The market has seen a reaction over the past three sessions falling from a recent high of Nifty 5,345. On Monday, support in the 5,175-5,200 zone was tested. The 200-Day Moving Average is at about 5,100. So, the index will have to stay above that level to maintain a long-term uptrend.
Volume action was weak through the past few sessions, though heavier on the downtrends. Institutionally, foreign portfolio investors have been generally bullish, while domestic institutions and operators have sold.
The short-term trend is obviously negative. The intermediate trend is difficult to read. The index has registered higher highs last week but the breakdown could mean the intermediate trend has reversed in the past three sessions, after being bullish for about six weeks. As mentioned above, a fall below 5,090 or thereabouts would be a bearish signal for the long-term. On the upside, the level of 5,345 would need to be breached to register renewed bullishness. Intra-day volatility should increase along with volumes, if the current downtrend continues.
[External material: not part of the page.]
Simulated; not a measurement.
{"formula": "RbK2AsCl6", "space_group": "R3", "property": "spin–orbit splittings at the band edges", "method": {"name": "r²SCAN with spin–orbit coupling", "program": "dft", "known_error": "In our tests on 11 semiconductors with no atom heavier than tellurium, r²SCAN's split-off energies were typically 5% under the measured ones (in Carrier and Wei, arXiv:cond-mat/0403409), while its gaps are usually too narrow, and its spin splittings have had only one test against measurement (Sakano et al., arXiv:1205.3005)."}, "notes": ["The bands, and so the gap, were made self-consistent with spin–orbit coupling, with no atom moved.", "Coordinates of k are in the reciprocal axes of the conventional cell.", "The remaining notes are on the crystal's structure and ground state.", "The gap of a halide in r²SCAN+rVV10 is typically 25 to 35% too narrow, by our tests."], "structure": {"cell": {"a": 7.599, "c": 18.85}, "sites": [["Rb", "3a", 0, 0, 0], ["K", "3a", 0, 0, 0.2107], ["K", "3a", 0, 0, 0.7251], ["As", "3a", 0, 0, 0.5111], ["Cl", "9b", 0.0177, 0.7496, 0.5901], ["Cl", "9b", 0.0739, 0.3662, 0.1045]], "relaxed_in": "r²SCAN+rVV10", "starting_structure": "a calculated one from the Alexandria database"}, "values": {"r²SCAN_gap_without_the_coupling_eV": 3.92, "r²SCAN_gap_with_the_coupling_eV": 3.85, "valence_top_at": "zone-boundary point k = (0, 0, 1.5)", "conduction_bottom_at": "near k = (0.5, −0.04, 0.42)", "valence_spin_splitting_meV": 0, "valence_spin_splitting_coefficient_α_eV_Å": "under 0.05", "conduction_split_off_energy_eV": 0.23, "conduction_spin_splitting_meV": 10, "conduction_spin_splitting_coefficient_α_eV_Å": 0.11}, "ground_state": {"method": "r²SCAN+rVV10", "program": "dft", "energy_above_hull_meV_per_atom": 69, "magnetic_order": "none"}, "notes_on_the_results": {"notes": ["Without the coupling, the conduction edge at the zone-boundary point k = (0.5, 0, 0.5) has three levels within 269 meV. With it, the second pair of levels there lies 226 meV higher than the first, and the third 381 meV higher. That fits one threefold level which the crystal field has split, with a split-off energy of 234 meV, though the levels' orbitals weren't examined.", "Without the coupling, the valence edge isn't a threefold level that lies clear of the other bands, so it gets no split-off energy.", "Spins at the valence edge: the band's two branches lie within 1 meV of each other. Near the zone-boundary point k = (0, 0, 1.5) they have no splitting that is linear in k, or one with a coefficient under 0.05 eV Å. The fit gives about 0.017, which is too small to be resolved here.", "Spins at the conduction edge: the band's two branches lie 10 meV apart. The edge lies 0.049 Å⁻¹ from the zone-boundary point k = (0.5, 0, 0.5), where time reversal makes them meet, and 2.4 meV lower than the band there. Near that point they part by 2αk, with a linear coefficient α of 0.11 eV Å roughly along [2 3 1] and next to nothing across it. The spins keep mostly to one axis, roughly along [1 3 3]. Their component along it makes up 94% of their squared length, with each direction of k weighted by its splitting squared. The points that are equivalent to it, or nearly, have other axes, and over them all the share is 81%. Rashba's pattern makes up 24% of the spins' squared length, with the same weights."]}, "run_times": {"this_property": ["r²SCAN single point, 2 runs (10 atoms): 10 s (3×3×3 k-mesh) and 15 s (5×5×5 k-mesh) on 4 vCPUs (Intel Xeon).", "r²SCAN single point with band energies, 2 runs (10 atoms, 3×3×3 k-mesh): 13 s (bands at 10 k-points) and 27 s (bands at 42 k-points) on 4 vCPUs (Intel Xeon).", "r²SCAN+SOC single point with band energies (10 atoms, 3×3×3 k-mesh, with a search for the band edges over many further k-points): 33 s on 16 vCPUs (Intel Xeon).", "Together these used 13 vCPU-minutes."]}}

In the currency market, the rupee could harden further against the dollar and euro, provided foreign institutional investor (FII) attitude remains positive. However, any trader going short against USD-INR or EUR-INR should hold stops at around 55.75 and 68.75, respectively.
Among subsidiary sectors, the CNXIT has been hit hard. Poor results and guidance from Infy as well as a hardening rupee have pushed the IT index below 5,600. Almost every liquid IT stock looks worth a short position at the moment
The financial index, the Bank Nifty remains reasonably placed. It has support in the 10,400-10,500 zone. Hopes of rate cuts in the next credit policy are keeping it buoyant. However, the signs in terms of the latest WPI numbers and the Reserve Bank of India governor’s statements don’t make easing look likely.
The Nifty’s put-call ratio in terms of open interest (OI) has fallen considerably but it remains in reasonable territory at about 1.2. In the July call chain, the OI is clustered between 5,200c (58), 5,300c (21), 5,400c (5). The July put chain OI peaks at 5,000p (7) with plenty of volume at 5,100p (20), and 5,200p (52). The premiums clearly show an expiry effect.
In terms of the next ten sessions, traders expect any down moves to halt at around 5,000 with a possible bounce till the 5,400 level. Given the chance of intra-day volatility increasing, the expiry effect could set up some very attractive spreads close to money.
The on-the-money straddle of long 5,200c and long 5,200p costs 110, which could mean that moves beyond breakevens at 5,090, 5,310 are likely to surprise many traders. An on-the-money bullspread of long 5,200c and short 5,300c costs 37 and could pay a maximum 63. Similarly, an on-the-money bearspread of long 5,200p and short 5,100p costs 32 and could pay a maximum 68. These are both attractive risk-reward ratios.
A long straddle of long 5,200c, long 5,200p combined with a short strangle of short 5,100p, short 5,300c would have an adverse RR ratio with a cost of 69 and maximum one-sided payout of 31. However, breakevens are close to money at 5,131 and 5,269. A slightly further from money strangle of long 5,300c, long 5,100p, short 5,000p and short 5,400c, costs about 29 and pays a maximum of 72 with breakevens at 5,071, 5,329.